We searched high and low in hopes of spotting a cassowary, a large flightless bird that is found nowhere else in the world. This property is known to have three adult birds and several chicks, and the pathway was littered with its droppings, but we didn't spot one. We did learn about how they are endangered and that they are considered a keystone species since so many plant species depend on them for distributing their seeds. We also got a taste of Aussie roadsign humor.
After our walk, we stopped at the Beachfront Bar and Cafe for tea, coffee and muffins. It was a nice break and a beautiful beach.
Onward now to see what we can learn on the water – time for a boat ride on Cooper Creek, an estuarine creek (salty at the mouth) in search of salt water crocodiles. We saw dozens of species of mangrove lining the creek and all manner of birds, but it didn't look good for crocs until we were just about to turn around to head home. And right on the bank was a big female croc, just soaking up the sunshine - and keeping a very careful watch on us. The boat captain said these crocs know that he and his vessel are not a threat, but nobody was volunteering to get too close.
Walking back to the coach, we spotted the blue Ulysses butterfly, also known as the Blue Mountain Swallowtail. It has a wingspan of nearly 6 inches and an iridescent electric blue color.
After lunch, we piled into two 4-wheel drive vehicles and traveled deep into Daintree National Forest, driving along the Bloomfield Track, a dirt road that runs 20 miles into the forest's interior. Our aim was to visit an Aboriginal community 1.5 hours away.
We stopped along the road to see a huge strangler fig tree, and as everyone headed in that direction, eagle-eye Vicky saw a flash of blue color in the forest. Look again - it was a male cassowary and a 6-month old chick. The adult bird stayed in the edge of the woods, but the youngster was pretty curious about all these humans clustered around, clicking away.

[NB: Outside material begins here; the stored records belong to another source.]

Computed values

crystal  symmetry  system  theory  remark  result  experiment
dicalcium silicate  Pbam  -  SevenNet-0 (machine-learned potential)  without LO-TO splitting  highest zone-center phonon 849 cm-1  -
CuPtF6  R-3  +2% uniaxial strain along [0001]  GGA-PBEsol  without LO-TO splitting  highest zone-center phonon 555 cm-1  -
P2Te2SeS  P-1  -  rev-vdW-DF2  -  transverse speed of sound in a polycrystal 1.656 km/s; elastic Debye temperature 182.0 K  -
ZrWGe  P-62m  on the lattice of TiWGe  GGA-PBEsol  -  computed band gap 0.0 eV  -
Sr2CaO3  P-3m1  +1% biaxial strain in the (0001) plane, other dimensions held  GGA-PBEsol  -  lowest optical phonon at the zone centre (negative if imaginary) 95.91 cm⁻¹  -
CrTiHfN3  Imm2  -  HSE  -  computed band gap 0.0 eV  -
Co2NiPt2Cu  I4/mmm  -  r²SCAN  -  density 13.89 g/cm³; mean distance to the nearest neighbour 2.561 Å; lattice constant a 3.721 Å; lattice constant c 21.77 Å; mean distance from Pt to its 12 nearest neighbours 2.619 Å; mean distance from Ni to its 12 nearest neighbours 2.591 Å  -
BaSr2In4O9  R32  -  AM05  doubtful: it includes the strain energy of another functional's geometry  energy of mixing from Ba3In4O9 and Sr3In4O9 in the R32 structure -4.412 meV/atom  -
LiTlO  R-3m  -  MACE-MPA-0+D3(BJ) (machine-learned potential)  -  elastic constant C44 6.59 GPa; Poisson's ratio (Hill average) 0.306  -
Zn4InGaO7  P63/mmc  +1% uniaxial strain along [1-100]  HSE  -  computed smallest direct gap 2.770 eV  -
PSe2  C2  -  optB88-vdW  -  computed smallest direct gap 1.322 eV  -
Mg5O2Te3  I-4m2  -  HSE  -  volume 22 Å³/atom  -
AuAgSb4  P2/m  -  GGA-PBEsol  -  lowest optical phonon at the zone centre (negative if imaginary) 58.50 cm⁻¹  -
K4AuBr2Cl  P2/m  -  HSE  -  computed band gap 3.8 eV  -
ordered InP0.2As0.4Sb0.4  Imm2  +3.6% shear strain between [100] and [001]  SCAN0  doubtful: the step to a band edge, which was taken from another method's bands, may not hold here  computed band gap 0.7 eV  -
ordered Mg0.5Cd0.25Zn0.25O  P3m1  -  PET-OMat-S (machine-learned potential)  -  volume 13 Å³/atom  -
ordered Zn0.5Cd0.5S  P-4m2  -  HSE  -  computed band gap 2.5 eV  -
TiTa2Ru  I4/mmm  -  WC  doubtful: it includes the strain energy of another functional's geometry  formation energy -0.3 eV/atom  -
2H-WS2  P63/mmc  +6.75% shear strain between [0001] and [1-100]  GFN1-xTB (tight binding)  doubtful: it relaxed to a cell whose proportions differ from the given one's by over 8%  computed smallest direct gap 2.141 eV  unstrained WS2 (P63/mmc): smallest direct gap = 1.98 eV (300 K, A exciton transition energy, exciton binding not added)
lead zirconate  P21/m  at 4 GPa  DD-RSH-CAM  -  computed smallest direct gap 4.564 eV  -
Ir7In  Fm-3m  -  r²SCAN  -  electron-phonon coupling constant λ 0.406; electrons' mean free path at 300 K 7.412 nm  -
CrPtS2  R-3m  -  LDA  -  density of states within about 0.2 eV of the Fermi level 0.791 states/eV per atom; mean Fermi velocity 3.011 10⁵ m/s; spin polarisation near the Fermi level 28.86 %; largest spin moment on one atom 0.522 μB  -
YVOSe2  C2/m  at 2.5 GPa  PBEsol+SOC  -  magnetic moment 0.4 μB/atom  -
Sc2GeSe  C2/m  -  HSEsol  -  density of states within about 0.4 eV of the Fermi level 0.154 states/eV per atom  -
ordered Cd0.75Zn0.25S0.75Te0.25  P3m1  +1.5% biaxial strain in the (0001) plane  BEEF-vdW  without LO-TO splitting  highest zone-center phonon 297 cm-1  -
Cu3AsTe2Se2  C2  +2% uniaxial strain along [001]  SevenNet-l3i5 (machine-learned potential)  without LO-TO splitting  highest zone-center phonon 195 cm-1  -
K2InScS4  P-3m1  -  GGA-PBEsol  -  elastic constant C13 26.73 GPa; elastic constant C33 89.97 GPa; elastic constant C44 26.95 GPa; Poisson's ratio (Hill average) 0.258; longitudinal speed of sound in a polycrystal 5.186 km/s; transverse speed of sound in a polycrystal 2.964 km/s  -
LiBeAs  P4/nmm  +3% biaxial strain in the (100) plane  GW (G0W0@PBE)  -  computed band gap 1.5 eV  -
SrHgIn2Ge  I4mm  -1.6% biaxial strain in the (110) plane  mBEEF  -  volume 26 Å³/atom  -
YTiCu2  P4/mmm  on the lattice of YTiRu2  r²SCAN  -  density of states within about 0.2 eV of the Fermi level 0.861 states/eV per atom; mean Fermi velocity 2.959 10⁵ m/s; spin polarisation near the Fermi level 35.74 %; largest spin moment on one atom 0.477 μB; Drude plasma energy (mean over directions) 4.116 eV; Drude plasma energy (in the basal plane) 4.468 eV  -
LaCoGa3  I4mm  on the lattice of LaCoSi3  WC  -  density of states within about 0.2 eV of the Fermi level 0.751 states/eV per atom  -
YTeBr  Pmmn  -  evGW0@PBEsol  -  computed smallest direct gap 2.636 eV  -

Getting closer - now we can see the Bloofield River below the road.
We finally reached our destination, the Aboriginal community of Wujal Wujal, home of the Kuku Yalaji people who have lived in this region for tens of thousands of years. Here we met three members of the Walker family who live in the community and now lead walks to a waterfall upstream (www.walkerfamilytours.com). The waterfall and surrounding area has spiritual significance to the native people, but these were secrets they could not share with outsiders. Interesting that they would guide us to the waterfall and tell us the names of plant and animal life along the way, but they couldn't tell us why the site was sacred to them.
We spotted another crocodile, this one sunning on a rock. The locals seem unconcerned by its presence, but the government authorities had posted warning signs.
The waterfall was nice, even if it wasn't running at full speed. The rainy season starts here in a few weeks and there will be much more water everywhere.
We sat on the rocks and talked with the women for a while - our last chance to interact with Aboriginal people. These folks are quite determined to find a way to live with feet in both cultures, but it's clear that they too are struggling with alcoholism among some of the men and young people. It's equally clear that they don't often get a fair shake from the white man - there's a long way to go to sort out the damages done and find a suitable future that works for everyone.
On the way back down the mountain, we stopped at the Woobadda River, one of the multiple streams we had to ford. This time we pulled off near a deep pool so our fearless leader and some of his followers – including Dennis - could go for a quick swim. The rest of us enjoyed tea and biscuits (cookies) while watching the spectacle.

And one last stop was at a beach (whose name is now forgotten), for a look at real solitude.